Exercise prompt
List every book title mentioned in the text on Redrum Horror and Abattoir Press, and give the author of each book.

Text provided
"""

Not being able to find something akin to that in one of his favorite literary genres, Kurzt set out to create it.

"To my admittedly limited knowledge, there wasn't anything of the sort for horror fiction, at least not in affordable trade paperbacks," says Kurtz. "I envisioned Redrum Horror as just that, an ongoing, numbered library of the very best horror fiction I could get my hands on. And though I deeply appreciate small publishers that stick with one type of horror, I wanted to explore all aspects of horror, from the quiet, psychological stuff to balls-to-the-wall bloodbath fare. It's a fairly broad spectrum, and so far everything I hoped it to be."

With the first three titles from Redrum Horror coming from Bram Stoker award-winning author and San Antonio Police Department sergeant Joe McKinney, Bram Stoker nominee Jeremy C. Shipp and Guy N. Smith, the legendary author of more than 80 pulp fiction classics with 600,000 copies sold, the press is already making waves. However, Kurtz is not satisfied with just horror. 

"There still crops up material I'd love to publish, but which doesn't quite fit the Redrum Horror vision," says Kurtz. "I created Abattoir Press for this reason, to allow myself to put out anything and everything I want without compromising my initial vision. Abattoir is a supplement to the Redrum Horror library: all dark fiction, but with unique flavors that defy categorization in most cases.

Ronald Malfi's Via Dolorosa is a prime example of this dichotomy—it is without a doubt one of the very best genre novels I've read in years, and yet it's so subtle that it didn't quite fit the Redrum mold. All the same, it's a book that demands to be read. Malfi is one of the best in the field and Via Dolorosa is just plain brilliant."

Now that both presses are operational, Kurtz plans to keep working just as hard.

"There are three Redrum Horror volumes out now and three coming out over the course of the rest of the year," says Kurtz. "It's a wonderfully eclectic mix of fiction from new, young writers like Benjamin Kane Ethridge (Bottled Abyss) and lost classics by the masters of the genre like Gary Brandner (Hellborn).

"With Abattoir, I'm doing a lot more with e-publishing; I'm releasing a few original novellas and a series of supernatural, horror-themed detective novellas all as ebooks first, with omnibus trade paperback editions on the horizon. It's a fun, different way to publish fiction that, I think, really rewards the reader and collector both. It's tremendously exciting."

 "Enter Abattoir, where I can do whatever I want, and part of what I want to do is get some of these tremendously talented authors' work in front of readers' eyeballs."

Writing, editing, working the conference circuit and promoting take up most of his time, but Kurtz still finds what he does a rewarding experience.

"It's exhausting, to be truthful, but too much fun to even think about doing anything else," says Kurtz. "I get a lot more help from my wife Megan than I probably deserve, and a lot of what I'm doing operates as a group effort between me, the authors, the cover artist, et cetera."

"""

Excerpted records
"""

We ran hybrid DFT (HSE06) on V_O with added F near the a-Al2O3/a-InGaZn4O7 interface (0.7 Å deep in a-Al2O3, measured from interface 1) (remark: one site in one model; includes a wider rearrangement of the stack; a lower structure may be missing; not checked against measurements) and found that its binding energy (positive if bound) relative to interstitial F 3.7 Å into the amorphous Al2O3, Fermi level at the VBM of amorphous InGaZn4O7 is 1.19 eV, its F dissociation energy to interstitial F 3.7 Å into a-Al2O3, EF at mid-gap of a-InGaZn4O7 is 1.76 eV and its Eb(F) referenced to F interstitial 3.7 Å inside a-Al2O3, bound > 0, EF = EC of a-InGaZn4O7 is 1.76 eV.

"""
"""

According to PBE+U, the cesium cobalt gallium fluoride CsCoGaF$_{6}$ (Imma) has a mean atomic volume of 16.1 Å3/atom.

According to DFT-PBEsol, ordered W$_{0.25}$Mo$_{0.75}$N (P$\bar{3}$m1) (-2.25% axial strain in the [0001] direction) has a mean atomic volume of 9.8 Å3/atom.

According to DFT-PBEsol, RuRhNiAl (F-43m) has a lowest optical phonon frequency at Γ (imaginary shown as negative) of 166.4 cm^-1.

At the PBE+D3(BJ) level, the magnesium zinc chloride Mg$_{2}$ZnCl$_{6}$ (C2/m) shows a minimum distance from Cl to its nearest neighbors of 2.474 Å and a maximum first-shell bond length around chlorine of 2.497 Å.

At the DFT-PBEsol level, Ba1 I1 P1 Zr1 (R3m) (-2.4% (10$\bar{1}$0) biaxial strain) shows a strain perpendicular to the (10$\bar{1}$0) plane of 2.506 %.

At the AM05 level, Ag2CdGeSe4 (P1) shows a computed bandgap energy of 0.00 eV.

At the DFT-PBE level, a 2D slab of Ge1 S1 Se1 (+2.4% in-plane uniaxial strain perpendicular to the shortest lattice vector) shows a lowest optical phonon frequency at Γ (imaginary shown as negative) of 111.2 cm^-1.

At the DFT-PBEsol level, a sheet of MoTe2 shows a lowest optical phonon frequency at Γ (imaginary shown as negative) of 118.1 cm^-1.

"""

Your solution
- Via Dolorosa, Ronald Malfi
- Bottled Abyss, Benjamin Kane Ethridge
- Hellborn, Gary Brandner